Ironically, the comment about “integrity” came after the revelations of Albright’s Jewish lineage, so carefully concealed by her parents and by Albright herself for most of her life, as she perpetuated the myth of her non-Jewish origins.
How Could She Not Have Known?
Rumors of Albright’s Jewish background had circulated ever since she was appointed United Nations ambassador in 1993. A December 1996 article in al-Hayat, an Arab newspaper published in London, asserted that Albright, as a Jew, would be a dangerously pro-Israel secretary of state.
Multiple stories about her Jewish lineage had also appeared in major Czech newspapers. An Israeli official told the Post that Czech immigrants to Israel told the government in 1994 that Albright’s parents had been Jewish.
In addition, Western reporters in Belgrade are reported to have said they encountered people who recall reading press reports from the late 1940s about Albright’s family. “Apparently, Josef Korbel was a minor celebrity during a stint as ambassador there, and his conversion to Catholicism was reported in the city’s papers,” the Washington Post said.
When Albright finally disclosed to State Department officials her “suspicions” of her Jewish origins, only days before being sworn in as secretary of state, she feared it might cost her job. “I thought… I’m going to be fired because they’re going to think that I lied. And I had not lied,” she said in 2012, according to the Post article.
Questioned subsequently about reports of her Jewishness, State Department officials repeated Albright’s story, that she had been raised a Roman Catholic and had converted to the Episcopalian faith following her 1959 marriage to Joseph Albright, scion of a wealthy newspaper family. The marriage ended in the 1980s.
Many people find the story of Albright’s late awakening to her Jewish roots difficult to believe.
After the war, the Korbel family returned to Prague only to learn, Albright says, that her three grandparents had died. She was eight years old at the time. She maintained she knew nothing about how her grandparents and two dozen of her relatives had been killed in Nazi death camps until 1997, fifty years later. What did she think happened to all these people?

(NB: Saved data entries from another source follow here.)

Relaxed structures from a DFT study of these cases:
- an O vacancy with added N near the interface of amorphous HfO2 on amorphous In2O3
- an O vacancy near the interface of amorphous HfO2 on amorphous In2O3

They can include metastable forms and reference structures, such as a clean host or a free molecule. Learned potentials proposed many of the starting structures, and made any amorphous part.

A periodic cell (Hf40In52NO157, charge +3, net moment 2 μB), relaxed in r2SCAN:
250
Lattice="11 0 0 0 11 0 0 0 26.2338" pbc="T T T"
O 10.916 9.514 0.03
Hf 5.49 5.551 0.24
Hf 7.733 8.202 0.221
O 5.872 9.523 0.247
O 9.536 7.191 0.289
O 10.943 4.605 0.482
In 9.836 0.24 0.624
O 1.097 0.851 0.564
O 3.827 6.537 0.551
O 7.742 0.899 0.744
In 1.764 5.732 0.691
O 2.717 3.716 0.983
O 2.826 9.707 1.143
In 5.738 0.386 1.375
In 0.78 2.898 1.364
In 4.365 8.347 1.455
O 3.797 1.316 1.587
O 6.484 7.338 1.7
O 8.687 9.384 1.683
O 9.935 1.994 1.871
In 10.716 8.376 1.915
In 7.953 2.853 1.989
O 5.55 4.676 2.024
O 1.499 7.323 2.15
In 2.159 0.177 2.461
O 6.111 2.068 2.639
In 4.208 3.114 2.672
O 1.053 4.812 2.903
O 8.205 4.668 3.121
O 0.212 10.23 3.097
O 5.601 10.168 3.203
O 1.39 1.976 3.278
In 7.442 9.126 3.3
In 6.404 5.981 3.408
O 4.279 7.474 3.434
In 10.147 5.344 3.535
O 9.981 7.449 3.716
In 2.374 6.462 3.817
In 10.326 1.41 3.887
O 8.285 1.923 4.042
O 3.526 4.512 4.183
In 6.362 0.931 4.515
O 7.106 7.559 4.542
O 2.705 10.543 4.495
O 4.351 1.98 4.637
In 1.598 3.606 4.636
O 10.446 3.443 4.743
In 4.25 9.037 4.862
O 7.882 10.372 4.914
In 0.824 9.582 5.038
In 8.237 3.633 5.284
O 6.361 4.999 5.348
O 2.262 8.046 5.336
O 1.335 5.572 5.597
In 8.949 7.52 5.611
O 10.749 0.471 5.693
O 9.206 5.486 5.655
In 4.788 3.68 5.814
In 3.223 0.862 6.098
O 6.71 2.41 6.161
O 5.135 10.684 6.159
O 1.875 2.573 6.455
O 10.37 8.874 6.462
In 9.025 10.567 6.597
O 4.637 7.896 6.67
In 10.766 4.878 6.912
In 6.045 6.322 6.998
In 2.625 6.693 7.022
O 7.586 7.832 7.194
O 4.21 5.16 7.302
O 9.746 3.032 7.437
In 0.364 1.543 7.517
O 4.245 2.302 7.499
O 1.912 10.866 7.556
In 6.033 1.268 7.749
In 5.82 9.284 7.831
O 7.473 10.739 8.01
O 1.507 4.958 8.178
O 10.085 6.4 8.24
O 10.177 0.025 8.405
In 2.901 3.538 8.476
O 7.303 5.08 8.53
In 0.339 9.181 8.534
O 1.667 7.628 8.606
O 4.76 10.878 8.974
In 8.3 7.045 9.052
In 8.698 3.41 9.21
O 6.004 7.602 9.152
O 1.494 2.111 9.392
In 2.69 0.259 9.511
O 6.665 2.337 9.488
In 0.597 6.015 9.708
O 9.542 8.742 9.751
In 5.96 4.332 9.904
In 8.753 10.789 9.981
O 10.225 4.411 10.144
O 4.013 4.111 10.208
O 1.337 9.938 10.381
O 9.281 1.822 10.631
O 6.854 10.124 10.655
In 5.64 0.813 10.778
O 3.379 7.482 10.774
In 0.27 2.848 11.081
In 6.145 8.235 11.076
O 7.89 7.053 11.247
O 3.647 0.913 11.274
O 1.517 4.683 11.437
N 4.26 6.872 11.405
O 7.347 4.267 11.455
O 0.452 7.119 11.492
In 9.623 8.215 11.857
In 1.789 8.706 11.937
In 3.427 4.84 12.106
O 9.025 10.249 12.114
In 8.228 2.588 12.409
O 6.676 1.205 12.507
O 0.968 1.655 12.751
O 10.087 3.732 12.89
In 3.074 1.851 13.001
In 0.199 5.498 13
In 7.828 5.626 12.971
O 5.868 8.807 13.014
O 4.484 3.367 13.118
O 0.187 8.997 13.36
In 7.208 10.365 13.362
O 9.473 6.794 13.465
O 3.141 8.837 13.484
In 10.311 10.855 13.64
O 9.252 1.605 14.034
O 3.806 5.8 13.981
O 7.296 3.658 14.242
O 1.517 4.038 14.173
O 6.29 6.149 14.282
Hf 4.675 7.711 14.388
O 3.768 0.77 14.57
Hf 0.15 2.654 14.601
O 8.826 9.424 14.725
Hf 5.317 4.197 14.839
O 0.697 6.414 14.845
In 2.325 10.257 14.849
O 0.619 0.533 15.141
O 6.962 0.39 15.22
Hf 10.435 7.998 15.253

How could someone as intelligent and well-versed in European history as the adult Madeleine Albright not have intuited her family’s ancestry?
Even more troubling, she had a Jewish cousin with whom she lived during and after the war years, who identified as a Jew. Is it possible cousin Dagmar never mentioned the subject of their common Jewish identity in any of her interactions with Madeleine?
Dagmar discovered the truth about Nazi wartime atrocities almost immediately after the war upon returning to Prague with the Korbels. She learned about her parents’ deaths in Auschwitz, and the deaths of Madeleine’s and her own grandparents in German camps. Is it conceivable this subject never came up between them?
Chance For Redemption
In a talk with HuffPost, Albright disclosed it was only at the age of 75 that she had the “time and courage” to explore her past. She was by then largely out of the limelight, penning her memoirs and basking in decades of achievement and a world renowned career.
In her 2012 memoir, Prague Winter, Albright wrote about the war memoir her parents left behind, and how she visited her childhood neighborhoods in the Czech Republic, and retraced some of the steps her family took in the peril-fraught days of World War II. She then gingerly broached her connection to Judaism, writing that “my youngest grandson is just studying for his bar mitzvah…”
She did not mention the hope that such a grandson might be the redemption for her lifetime of estrangement from her Jewish roots. Or that her grandson might one day say Kaddish for his martyred ancestors, and perhaps for his grandmother, Madeleine Albright.